(WORK TO BE COMPLETED): With no line left out, restate the data word for word.

Collected data
First-principles data

compound & space group & system & method & remark & result & lab value \\
\hline
hexagonal LuReC$_{2}$(10$\bar{1}$1) & P6$_{3}$/mmc, hexagonal & - & r2SCAN & - & work function 2.95 eV & - \\
orthorhombic GaTeI & Pnnm, orthorhombic & antimony at the tellurium position ($\mathrm{Sb_{Te}}$) & the study of a defect (r²SCAN+rVV10, against HSE06's band edges, with one trapped carrier's self-interaction removed) & - & formation energy of the defect with the Fermi level at mid-gap, under growth conditions that favour it 0.41 eV & - \\
triclinic Ba$_{23}$Sr$_{6}$CuO$_{30}$ & P1, triclinic & - & PBE0 & - & V/N 20.2 Å³/atom & - \\
orthorhombic LaInSeS$_{2}$(121) & Pnma, orthorhombic & - & r²SCAN+rVV10 & - & valence band maximum below the vacuum level 6.00 eV & - \\
CuAlP2Se6 & R3 & - & HSE06 & - & calculated smallest direct gap 2.36 eV & - \\
orthorhombic NaOH·H$_{2}$O & Pbca, orthorhombic & scheme: MBD-FI, parts: layers & HSE06 without dispersion (on r²SCAN+rVV10's structures) & - & exfoliation energy (HSE06, no vdW correction) 7.4 meV/Å² & - \\
tetragonal Ca$_{4}$YNi$_{8}$Si$_{2}$(100) & I4$_{1}$/a, tetragonal & - & RPBE & on the CaNi side of (100), next to Ca, Ni and Y & DFT-RPBE N$_{2}$ dissociation barrier relative to the adsorbed molecule 0.77 eV; DFT-RPBE transition state energy for dissociative chemisorption of N$_{2}$ -0.04 eV & - \\
orthorhombic Rb$_{2}$PbBr$_{4}$ & Pbca, orthorhombic & - & r²SCAN+rVV10 & - & magnetic moment per atom 0.00 Bohr magnetons per atom & - \\
GaAlN2 & P3m1 & - & r2SCAN & - & calculated smallest direct gap 3.39 eV & - \\
orthorhombic PbIn$_{2}$O$_{5}$(100) & Cmcm, orthorhombic & - & r2SCAN & - & specific surface energy 0.81 J/m² & - \\
monoclinic Rh$_{2}$Te$_{2}$O$_{6}$(TeO$_{3}$) & Cc, monoclinic & - & HSE06 & - & calculated smallest direct gap 2.45 eV & - \\
tetragonal Fe$_{4}$Ni$_{5}$Al$_{10}$(101) & I4/m, tetragonal & - & r2SCAN & - & specific surface energy 2.07 J/m² & - \\
rhombohedral CaMgSe$_{2}$ & R$\bar{3}$m, rhombohedral & - & r2SCAN & - & calculated bandgap energy 2.90 eV & - \\
monoclinic Ti$_{3}$O$_{5}$ (trititanium pentoxide) & C2/m, monoclinic & - & r²SCAN+U & - & calculated bandgap energy 0.55 eV & band gap = 0.14 eV \\
tetragonal Bi$_{2}$Ti$_{5}$O$_{4}$ & I4/mmm, tetragonal & - & r2SCAN & - & V/N 16.3 Å³/atom & - \\
double perovskite Sr$_{2}$ScNbO$_{6}$ & P2$_{1}$/c, monoclinic & - & r2SCAN & - & density ρ 5.19 g cm⁻³; E$_{hull}$ (compound itself excluded from the hull) -65 meV per atom; cohesive energy 6.52 eV per atom & - \\
rhombohedral Zn$_{5}$InTe$_{6}$ & R3m, rhombohedral & hydrogen at an interstitial site ($\mathrm{H_{i}}$) & r2SCAN & - & E$_{b}$ of one added H atom -0.74 eV; volume change on inserting one H atom 11.0 Å^3 & - \\
trigonal GeI$_{2}$ (germanium diiodide) & P$\bar{3}$m1, trigonal & - & r²SCAN+rVV10 & - & V/N 35.6 Å³/atom & GeI2 (P-6m2): volume = 32.94 Å³/atom (diffraction) \\
monoclinic Lu$_{5}$Y$_{6}$AgO$_{18}$ & Cm, monoclinic & - & r2SCAN & - & V/N 14.3 Å³/atom & - \\
orthorhombic ReRh & Pmma, orthorhombic & - & r2SCAN & - & bulk resistivity at room temperature 9.0 μΩ cm & - \\
monoclinic La$_{4}$Si$_{2}$O$_{8}$NF(010) & P2$_{1}$, monoclinic & - & r2SCAN & perhaps lowered by a distortion & specific surface energy 1.00 J/m² & - \\
Sc7Hg2B12 & P-3m1 & - & r2SCAN & - & magnetic moment per atom 0.00 Bohr magnetons per atom & - \\
α-VTeO$_{4}$ & - & - & r²SCAN+D4 & - & calculated bandgap energy 1.54 eV & - \\
Ca6Zr7Tc(BO3)14 & R-3 & - & r2SCAN & the magnetic order is undecided & maximum local moment m$_{max}$ 3.65 μ_B & - \\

(RESPONSE TO THE EXERCISE):
First-principles data

compound & space group & system & method & remark & result & lab value \\
\hline
hexagonal LuReC$_{2}$(10$\bar{1}$1) & P6$_{3}$/mmc, hexagonal & - & r2SCAN & - & work function 2.95 eV & - \\
orthorhombic GaTeI & Pnnm, orthorhombic & antimony at the tellurium position ($\mathrm{Sb_{Te}}$) & the study of a defect (r²SCAN+rVV10, against HSE06's band edges, with one trapped carrier's self-interaction removed) & - & formation energy of the defect with the Fermi level at mid-gap, under growth conditions that favour it 0.41 eV & - \\
triclinic Ba$_{23}$Sr$_{6}$CuO$_{30}$ & P1, triclinic & - & PBE0 & - & V/N 20.2 Å³/atom & - \\
orthorhombic LaInSeS$_{2}$(121) & Pnma, orthorhombic & - & r²SCAN+rVV10 & - & valence band maximum below the vacuum level 6.00 eV & - \\
CuAlP2Se6 & R3 & - & HSE06 & - & calculated smallest direct gap 2.36 eV & - \\
orthorhombic NaOH·H$_{2}$O & Pbca, orthorhombic & scheme: MBD-FI, parts: layers & HSE06 without dispersion (on r²SCAN+rVV10's structures) & - & exfoliation energy (HSE06, no vdW correction) 7.4 meV/Å² & - \\
tetragonal Ca$_{4}$YNi$_{8}$Si$_{2}$(100) & I4$_{1}$/a, tetragonal & - & RPBE & on the CaNi side of (100), next to Ca, Ni and Y & DFT-RPBE N$_{2}$ dissociation barrier relative to the adsorbed molecule 0.77 eV; DFT-RPBE transition state energy for dissociative chemisorption of N$_{2}$ -0.04 eV & - \\
orthorhombic Rb$_{2}$PbBr$_{4}$ & Pbca, orthorhombic & - & r²SCAN+rVV10 & - & magnetic moment per atom 0.00 Bohr magnetons per atom & - \\
GaAlN2 & P3m1 & - & r2SCAN & - & calculated smallest direct gap 3.39 eV & - \\
orthorhombic PbIn$_{2}$O$_{5}$(100) & Cmcm, orthorhombic & - & r2SCAN & - & specific surface energy 0.81 J/m² & - \\
monoclinic Rh$_{2}$Te$_{2}$O$_{6}$(TeO$_{3}$) & Cc, monoclinic & - & HSE06 & - & calculated smallest direct gap 2.45 eV & - \\
tetragonal Fe$_{4}$Ni$_{5}$Al$_{10}$(101) & I4/m, tetragonal & - & r2SCAN & - & specific surface energy 2.07 J/m² & - \\
rhombohedral CaMgSe$_{2}$ & R$\bar{3}$m, rhombohedral & - & r2SCAN & - & calculated bandgap energy 2.90 eV & - \\
monoclinic Ti$_{3}$O$_{5}$ (trititanium pentoxide) & C2/m, monoclinic & - & r²SCAN+U & - & calculated bandgap energy 0.55 eV & band gap = 0.14 eV \\
tetragonal Bi$_{2}$Ti$_{5}$O$_{4}$ & I4/mmm, tetragonal & - & r2SCAN & - & V/N 16.3 Å³/atom & - \\
double perovskite Sr$_{2}$ScNbO$_{6}$ & P2$_{1}$/c, monoclinic & - & r2SCAN & - & density ρ 5.19 g cm⁻³; E$_{hull}$ (compound itself excluded from the hull) -65 meV per atom; cohesive energy 6.52 eV per atom & - \\
rhombohedral Zn$_{5}$InTe$_{6}$ & R3m, rhombohedral & hydrogen at an interstitial site ($\mathrm{H_{i}}$) & r2SCAN & - & E$_{b}$ of one added H atom -0.74 eV; volume change on inserting one H atom 11.0 Å^3 & - \\
trigonal GeI$_{2}$ (germanium diiodide) & P$\bar{3}$m1, trigonal & - & r²SCAN+rVV10 & - & V/N 35.6 Å³/atom & GeI2 (P-6m2): volume = 32.94 Å³/atom (diffraction) \\
monoclinic Lu$_{5}$Y$_{6}$AgO$_{18}$ & Cm, monoclinic & - & r2SCAN & - & V/N 14.3 Å³/atom & - \\
orthorhombic ReRh & Pmma, orthorhombic & - & r2SCAN & - & bulk resistivity at room temperature 9.0 μΩ cm & - \\
monoclinic La$_{4}$Si$_{2}$O$_{8}$NF(010) & P2$_{1}$, monoclinic & - & r2SCAN & perhaps lowered by a distortion & specific surface energy 1.00 J/m² & - \\
Sc7Hg2B12 & P-3m1 & - & r2SCAN & - & magnetic moment per atom 0.00 Bohr magnetons per atom & - \\
α-VTeO$_{4}$ & - & - & r²SCAN+D4 & - & calculated bandgap energy 1.54 eV & - \\
Ca6Zr7Tc(BO3)14 & R-3 & - & r2SCAN & the magnetic order is undecided & maximum local moment m$_{max}$ 3.65 μ_B & - \\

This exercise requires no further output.